Types of Lenses
Zoom lenses (or varied focal length lenses) are by far the most common type of lenses known to the average consumer. Prosumer camcorders and professional video cameras often come with it right from the box. This is so because with zoom lenses you can go telephoto or wide-angle at the push of a button. It’s a no-brainer; if you can zoom in or zoom out, the lens is called a zoom lens.
The advantage of zoom lenses over prime lenses is that you don’t have to change lenses to get to a tighter or a wider composition; it saves time. Plus, if the cameraperson is not switching lenses, they don’t have to worry about carrying them or constant cleaning. This choice of lens is ideal for documentary and newsgathering since, in both situations, the operator doesn’t have the luxury of pre-planning, rehearsals, and second takes. With zoom lenses, the operator can record, for instance, a podium with several people on it, or go for tight close-ups and show each one’s faces.
The disadvantage of zoom lenses is the loss in image quality. Narrative filmmakers should always use prime lenses, unless they are going for a specific camera effect or trick, such as the dolly counter zoom.
Prime lenses (or fixed focal length lenses) can’t zoom in or zoom out. Therefore, every time the filmmaker wants to get tighter on his composition, he can either (1) physically move the camera closer to his subject or (2) change the camera lens for one with a longer focal length and narrower field of view – the telephoto lens. Accordingly, if the filmmaker decides for a wider composition, he can either (1) physically move the camera away from the subject or (2) change the camera lens for one with a shorter focal length and wider field of view – the wide-angle lens.
As a trade-off for the inconvenience of switching lenses, the image quality is far superior with prime lenses, offering more pristine, clearer recordings. Professional narrative filmmakers always prefer prime lenses.
Telephoto lenses are longer than the average. In comparison to normal lenses or the human eye, telephoto can get really tight on the subject. It correlates to a zoom in with zoom lenses. The image is optically enlarged to show fine details from a subject that is far away.

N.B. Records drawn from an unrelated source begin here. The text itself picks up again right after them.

{"compound": "Bi2O3", "space_group": "Pa-3", "method": "r²SCAN", "mass per unit volume [g/cc]": 8.50, "expt.": "Bi2O3 (α, P21/c): density 9.39 g/cm³"}
{"compound": "Li7BiS2", "space_group": "I4_1/amd, No. 141", "method": "r²SCAN+rVV10", "calculated direct gap Eg^dir [eV]": 2.54}
{"compound": "NaMg2GaTe4", "space_group": "I-4", "method": "derived from HSE06, and from the study of doping limits (r²SCAN+rVV10, against HSE06's band edges)", "doping-limit window width [eV]": 0.37}
{"compound": "AgBe2InTe4", "space_group": "I-4, No. 82", "method": "r²SCAN+rVV10", "incompressibility [GPa]": 53}
{"compound": "SrCa3GeSi", "space_group": "P2_1/m, No. 11", "method": "HSE", "enthalpy of formation [eV atom⁻¹]": -0.56}
{"compound": "PtGe3O8(100) slab", "space_group": "C2/m, No. 12", "method": "r²SCAN", "surface energy σ [J/m2]": 1.48}
{"compound": "Mn2GeSi4O12", "space_group": "P1, No. 1", "method": "r²SCAN+U+rVV10", "atomic volume [Å³/atom]": 11.9}
{"compound": "Ga2SnGeTe2", "space_group": "R3m, No. 160", "method": "r²SCAN+rVV10", "enthalpy of formation [eV atom⁻¹]": -0.26}
{"compound": "Te4S5", "space_group": "C2, No. 5", "method": "HSE06 with spin-orbit coupling", "calculated energy band gap [eV]": 1.28}
{"compound": "AgInSn2Se2S4", "space_group": "I4_1/amd, No. 141", "method": "r²SCAN", "mass per unit volume [g/cc]": 5.02, "ΔE vs. competing phases [meV atom⁻¹]": 21, "E_coh per atom [eV atom⁻¹]": 3.35}
{"compound": "Ag4Au4As", "space_group": "I4/mmm, No. 139", "method": "r²SCAN", "magnetization M [μB per atom]": 0.00}
{"compound": "Pd3Zn10", "space_group": "I-42m, No. 121", "method": "r²SCAN", "shear modulus μ [GPa]": 50, "Young's modulus (Y) [GPa]": 132}
{"compound": "NbNiTe2", "space_group": "Pmna", "method": "r²SCAN+rVV10", "mass per unit volume [g/cc]": 7.42, "ΔE vs. competing phases [meV atom⁻¹]": -35, "E_coh per atom [eV atom⁻¹]": 4.67, "density of states at the Fermi energy [per eV per atom]": 0.49}
{"compound": "PtCd", "space_group": "P2_13, No. 198", "method": "r²SCAN", "enthalpy of formation [eV atom⁻¹]": -0.26}
{"compound": "BaTiN2(102) slab", "space_group": "Pbca, No. 61", "method": "r²SCAN", "surface energy σ [J/m2]": 1.21}
{"compound": "lithium molybdate (Li2MoO4)", "space_group": "Fd-3m, No. 227", "method": "r²SCAN+U+rVV10", "incompressibility [GPa]": 77}
{"compound": "SrLa8Zr7N16", "space_group": "P-1, No. 2", "method": "r²SCAN", "atomic volume [Å³/atom]": 15.0}
{"compound": "CdAl3SiN5", "space_group": "P21", "method": "HSE", "calculated direct gap Eg^dir [eV]": 4.17, "calculated band gap with SOC [eV]": 3.99, "mass per unit volume [g/cc]": 4.42, "ΔE vs. competing phases [meV atom⁻¹]": 70}
{"compound": "aluminum antimonate (AlSbO4)", "space_group": "P2_12_12, No. 18", "system": "(101) facet", "method": "r²SCAN+rVV10", "surface energy σ [J/m2]": 1.78}
{"compound": "Ho2AlGe2(112) slab", "space_group": "Immm, No. 71", "method": "r²SCAN", "vacuum work function [eV]": 3.81}
{"compound": "Cs16Ag7Bi8InBr48", "space_group": "I4, No. 79", "method": "HSEsol", "calculated energy band gap [eV]": 1.04}
{"compound": "SrTm2Se4", "space_group": "Pnma, No. 62", "method": "r²SCAN+rVV10", "incompressibility [GPa]": 61}
{"compound": "Ba2S", "space_group": "P-3m1, No. 164", "method": "r²SCAN", "mass per unit volume [g/cc]": 3.66, "ΔE vs. competing phases [meV atom⁻¹]": 84, "E_coh per atom [eV atom⁻¹]": 3.88, "density of states at the Fermi energy [per eV per atom]": 0.87}
{"compound": "Bi3ScS6", "space_group": "P21/c", "method": "r²SCAN+rVV10", "enthalpy of formation [eV atom⁻¹]": -0.85}
{"compound": "Mg4ZrN4", "space_group": "P-1", "system": "(111) surface", "method": "r²SCAN", "surface energy σ [J/m2]": 1.42}
{"compound": "Sr3Ru8O18(001) slab", "space_group": "C2/m, No. 12", "method": "r²SCAN", "remark": "on the Sr side of (001), next to O and Sr", "H2 dissociation barrier starting from the gas-phase molecule at the r2SCAN level [eV]": 0.19, "H2 dissociation TS energy (r2SCAN) [eV]": 0.19, "final-state energy for H2 dissociation onto adjacent sites (r2SCAN) [eV]": 0.15}
{"compound": "KNaZnB2O5", "space_group": "P-1, No. 2", "method": "r²SCAN", "magnetization M [μB per atom]": 0.00}
{"compound": "Cu2Cd3Ge4S12(101) slab", "space_group": "I-4, No. 82", "method": "r²SCAN", "surface energy σ [J/m2]": 0.52}
{"compound": "In2VO4(AsO4)", "space_group": "Amm2, No. 38", "method": "r²SCAN+rVV10", "magnetization M [μB per atom]": 0.00}
{"compound": "SrCa2Al6C6", "space_group": "P-31m, No. 162", "method": "r²SCAN", "incompressibility [GPa]": 129}
{"compound": "Ca5La6PdGa18O6S36", "space_group": "P1", "method": "HSE", "atomic volume [Å³/atom]": 22.1}
{"compound": "Pb3HgRu4O14", "space_group": "R-3m, No. 166", "method": "r²SCAN", "atomic volume [Å³/atom]": 12.5}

Telephoto lenses compress space, making people and objects that are far apart appear really near one another. If a filmmaker is shooting a scene on the freeway where actors have to run among speeding vehicles, telephoto lenses can be a safe method to keep actors distant from danger while still selling the illusion that the talent is just a few feet away from moving cars.
One drawback of telephoto lenses is that shakiness and movements are more pronounced and therefore noticeable. Mathematically speaking, even though the camera itself may be moving only a fraction of an inch, the framing may be moving several feet. With ultra telephoto lenses, pans and tilts may be nightmarish to accomplish since the moves could be too fast or shaky. Use a tripod!
Shallow depth of field is another inherent characteristic of telephoto lenses. Ergo, telephoto lenses are ideal to rack focus.
By comparison, wide-angle lenses are the opposite of telephoto. Wide-angle lenses have a broader field of view, and therefore they can show sweeping panoramas of mountains, oceans, and forests. Since camera jiggle is negligible with wide-angle, this choice of lens is ideal for handheld work.
Wide-angle lenses also exaggerate depth, making people and objects appear further apart from one another. Extreme wide-angle lenses should not be used too close to actors unless for a specific purpose or effect since wide-angle bends the image, which is totally unflattering.
Normal lens are halfway between telephoto and wide-angle lenses. Normal lenses mimics what the human eye sees, without neither getting too close to the subject, nor distorting it, nor compressing the distance among the plains.